Carrier
Part Five · Delivery and Governance
Chapter 191 min read

Carrier Development Lifecycle

Carrier is not only a language for describing services. It is also a delivery workflow. The toolchain helps teams format source, check correctness, build runtime output, generate API descriptions, and produce schema migrations. For enterprise architects, this matters because delivery discipline is architecture in motion.

The Core Commands

Each command serves a different governance purpose:

excerpt
carrier fmt
carrier check
carrier build --target node
carrier openapi > openapi.json
carrier migrate generate

carrier fmt

Formatting is the lowest-friction consistency mechanism.
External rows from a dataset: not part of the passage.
compound, symmetry, system, method, computed smallest direct gap [eV], lab value
ordered YIn0.5Ga0.5O3, #187, (10-10)-plane biaxial strain: +1%, PBE0@PBE, 4.853, -
ThO2, Fm-3m, -1% biaxial strain in the (001) plane, LDA, 4.416, unstrained ThO2 (Fm-3m): band gap = 5.5 eV (approximate)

First-principles data

compound & symmetry & functional & gap slope with pressure [meV/GPa] & calculated gap slope with log volume [eV] & calculated least direct gap slope with log volume [eV] & hydrostatic bulk modulus [GPa] \\
\hline
PbHg$_2$S$_2$I$_2$ & P4/mbm & r²SCAN+rVV10 & -147 & 4.89 & 3.60 & 33.3 \\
Q: What does GGA-PBEsol give for the neutral Zn vacancy (VZn) (next to 3 Se and 1 Te) in orthorhombic Zn5Se2Te3 in Imm2, no. 44 (30-atom cell, from the pure elements) (remark: doubtful)?
A: The E_f is 2.5 eV.

Q: What does PET-MAD-S 1.6 (machine-learned potential) give for monoclinic Ga5Al2N5P2 in Cm, no. 8?
A: The G_VRH is 84.65 GPa, the E_VRH is 213.2 GPa, the ν_VRH is 0.260, the Vickers hardness (empirical model) is 12.78 GPa, the longitudinal wave velocity of the polycrystalline aggregate is 7.387 km/s and the speed of sound (shear waves, polycrystal) is 4.210 km/s.

Task: estimate the AM05 result for Pb replacing Mg (PbMg) in tetragonal Ca2MgPt4Al3 in P-4m2, no. 115 (1 in 4) (remark: doubtful: it includes the strain energy of another functional's geometry).
Answer: energy of substitution 1.3 eV

Q: What does r²SCAN+rVV10 give for a neutral Li interstitial in CsMnTe2 in P-1 (32-atom cell, from the pure elements) (remark: doubtful: it includes the strain energy of another functional's geometry)?
A: The E_f is -1.0 eV.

First-principles data

r2SCAN predicts that Pt4Ni3V2 (space group No. 12) has a N(EF) with SOC of 0.84 per eV per atom and an E_coh (SOC) of 5.25 eV per atom. r2SCAN gives Pd2ErSi2 (space group No. 139) an erbium 5d occupation number per atom of 2.1, an occupied Er 5d band center relative to the Fermi level of -2.78 eV, a palladium 4d occupation number per atom of 9.3, an occupied Pd 4d band center relative to the Fermi level of -4.02 eV, a silicon 3p occupation number per atom of 3.0 and an occupied Si 3p band center relative to the Fermi level of -3.78 eV. r2SCAN+U shifted to the HSE06 gap gives UCaLiBr6 (space group No. 163) an ordinary refractive index at 589 nm of 1.91 and a RI at 589 nm (along c) of 1.89. r2SCAN gives EuPb2SbO6 (space group No. 148) an effective mass of electrons of 6.60 m0. r2SCAN predicts that Cu5Pd6Sc (space group No. 65) has an average interband ε₂ between 800 and 2500 nm of 34. r2SCAN gives Al5PdFeSr (space group No. 44) a plasma frequency of 3.99 eV, a Fermi-surface rms average of vF of 5.77 ×10⁵ m/s, a resistivity–mean free path product (ρλ) of 20.4 ×10⁻¹⁶ Ω m², a lowest free-carrier plasma energy of 3.38 eV, a maximum Drude plasma frequency of 4.78 eV and a ρ × λ (best axis) of 14.0 ×10⁻¹⁶ Ω m². r2SCAN predicts that In4Sc3Ca (space group No. 166) has a bulk elastic modulus of 61 GPa. r2SCAN predicts that In2CuIr2FeTi2 (space group No. 115) has an atomic volume of 15.4 Å³ per atom.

DFT results

1. Na$_{3}$Ta$_{3}$WN$_{8}$ (No. 166): r²SCAN heat of formation -0.92 eV per atom
2. PbHg$_{2}$TeO$_{6}$ (No. 148): r²SCAN electron occupation of the 5s subshell per tellurium atom 0.7, tellurium 5s band centre (filled states only, valence band top at zero) -10.03 eV, electron occupation of the 5p subshell per tellurium atom 1.3, tellurium 5p band centre (filled states only, valence band top at zero) -5.70 eV, electron occupation of the 2p subshell per oxygen atom 5.0, oxygen 2p band centre (filled states only, valence band top at zero) -2.93 eV
3. K$_{2}$Fe(SO$_{4}$)$_{2}$·6H$_{2}$O Tutton salt: r2SCAN+U rate of change of the band gap with pressure 3.8 meV/GPa, theoretical band gap volume deformation potential -0.10 eV, theoretical direct-gap volume deformation potential a$_{V}$ -0.09 eV, log-log slope of magnetic moment versus volume 0.00, bulk modulus 26.9 GPa
4. Mg$_{3}$NpZr$_{2}$N$_{6}$ (No. 12): HSE theoretical min. direct gap 1.25 eV
5. NaLi$_{3}$Ce$_{2}$Se$_{6}$ (No. 12): r2SCAN+SOC hole-band spin splitting 0.00 meV, spin-splitting coefficient α$_{VB}$ 0.00 eV Å, spin splitting Δ$_{CB}$ 0.00 meV, CB spin-splitting coefficient α 0.00 eV Å
6. RbPb₂CeCl₈ (P2/m): r2SCAN+U mean Bader charge on rubidium atoms 0.87 e, mean Bader charge on lead atoms 1.37 e, mean Bader charge on cerium atoms 2.11 e, mean Bader charge on chlorine atoms -0.72 e
7. C$_{21}$H$_{19}$P (No. 1): r2SCAN+rVV10 principal EFG component V$_{zz}$ at the P site -12.5 ×10²¹ V/m², asymmetry parameter of the electric field gradient at P 0.06
8. Zr$_{5}$AgBi$_{3}$ (No. 193): r²SCAN Zr 4d partial density of states at the Fermi level per eV per Zr atom 0.68, Ag 4d partial density of states at the Fermi level per eV per Ag atom 0.066, Bi 6s partial density of states at the Fermi level per eV per Bi atom 0.011, Bi 6p partial density of states at the Fermi level per eV per Bi atom 0.078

ordered Sn₀.₅Ge₀.₂₅Si₀.₂₅ [Cm, #8], uniaxial [100] strain of +1.6%, laterally clamped by DFT (LDA) → density of states N(E) averaged over approximately E_F ± 0.4 eV 0.074 states/eV per atom
GeTe [P6₃/mmc, #194] by PET-OMat-S (machine-learned potential) → E_form -0.04 eV per atom; vs lab value: GeTe (R3m): formation enthalpy -33.5 kJ/mol
CdSSe4 [Pmn21], +0.8% uniaxial strain along [100] by PBE+D3(BJ) → effective mass of electrons 0.92 m_e
AlLaO₃ [I4/mcm, #140] by DFT-PBEsol → minimum optical phonon frequency ω_min at the Γ point (imaginary modes negative) -27.62 1/cm, direction-averaged optical dielectric constant 4.762, long-wavelength refractive index n_∞ averaged over polarisation directions 2.182, birefringence (n_e − n_o) 0.033; vs lab value: AlLaO3 (R-3c): refractive index 2 (single crystal, at 611 nm); AlLaO3 (phase not stated): electronic permittivity 4
C54 TiSi2 [Fddd] by MS2 → cell volume per atom 13.9 Å3/atom; vs lab value: volume 14.14 Å³/atom (diffraction)
B₂FeNi [I4̄m2, #119], (100) biaxial strain, ε = +3.6% by WC → density of states N(E) averaged over approximately E_F ± 0.2 eV 0.616 states/eV per atom, electron spin polarization in an energy window around E_F -24.38 %, largest atomic spin magnetic moment 1.400 Bohr magnetons
ordered Nb₀.₅Ta₀.₅Se₀.₅Te₁.₅ [P3m1, #156] by rev-vdW-DF2 → density of states N(E) averaged over approximately E_F ± 0.2 eV 1.011 states/eV per atom
ordered Sn₀.₅Ge₀.₂₅Si₀.₂₅O₂ [Pmmm, #47] by HSE06@PBE → calculated E_g 2.71 eV
Ba₃Bi₂O₆ [I4/mmm, #139] by MACE-MPA-0 (machine-learned potential) → shear modulus (VRH average) 34.48 GPa, Young's modulus E in the Hill approximation 88.37 GPa, single-crystal elastic constant C11 143.3 GPa, single-crystal elastic constant C12 54.03 GPa, single-crystal elastic constant C13 28.50 GPa, single-crystal elastic constant C33 109.7 GPa
WMo3S6Se2 [Pm], -1% uniaxial strain along [010] by GW (G0W0 from PBE) → calculated E_g 1.27 eV
In3Ga [Cmmm], -1.5% biaxial strain in the (100) plane by DFT-PBEsol → density of states N(E) averaged over approximately E_F ± 0.2 eV 0.396 states/eV per atom, mean in-plane stress (negative in compression) -1.354 GPa
Cd2SSe [P3m1], +1.5% uniaxial strain along [0001], other dimensions held by revPBE → calculated lowest direct band-gap energy E_dir 0.872 eV
ordered Si₀.₁₂₅Ge₀.₈₇₅ [P3m1, #156], -4.5% [0001] uniaxial strain by DFT-PBEsol → cell volume per atom 21.9 Å3/atom
AuGaSeTe [R3m, #160] by SevenNet-0 (machine-learned potential) (remark: without LO-TO splitting) → top zone-centre optical mode 229 1/cm
B₂S₆ScY [R3̄, #148] by PET-OMat-S+D3(BJ) (machine-learned potential) (remark: without LO-TO splitting) → top zone-centre optical mode 832 1/cm
Se₂Ti, 2D sheet by DFT (LDA) → E_form -1.09 eV per atom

It removes arguments about layout from code review and makes source easier to scan across teams and services. In enterprise settings, consistent formatting has practical value — architects and reviewers may need to inspect many services quickly.

carrier check

carrier check verifies that Carrier source is coherent before a full runtime build. It should be run after meaningful changes, especially changes to models, types, actions, routes, policies, imports, or healthcare questionnaires. *A failing check should be fixed in Carrier source under src/, not in generated output under .carrier/.*

carrier build --target node

During normal development, the Node target should be used because it is fast. Enterprise teams should make target choice explicit in local workflows and CI. Before handoff, carrier build --target node is the standard end-to-end compile check for the service.

carrier openapi

OpenAPI generation produces the service's API contract. It matters whenever route or contract shape changes. The generated file can feed documentation, API catalogs, compatibility checks, client generation, and security review. In an enterprise environment, it is evidence of the service boundary.

carrier migrate generate

Migration generation connects model and schema-related source changes to database evolution. Generated migrations should be reviewed before production use. The tool can help produce the migration, but humans still need to evaluate operational risk: table locks, data volume, required fields, indexes, backfills, rollback behavior, and deployment ordering.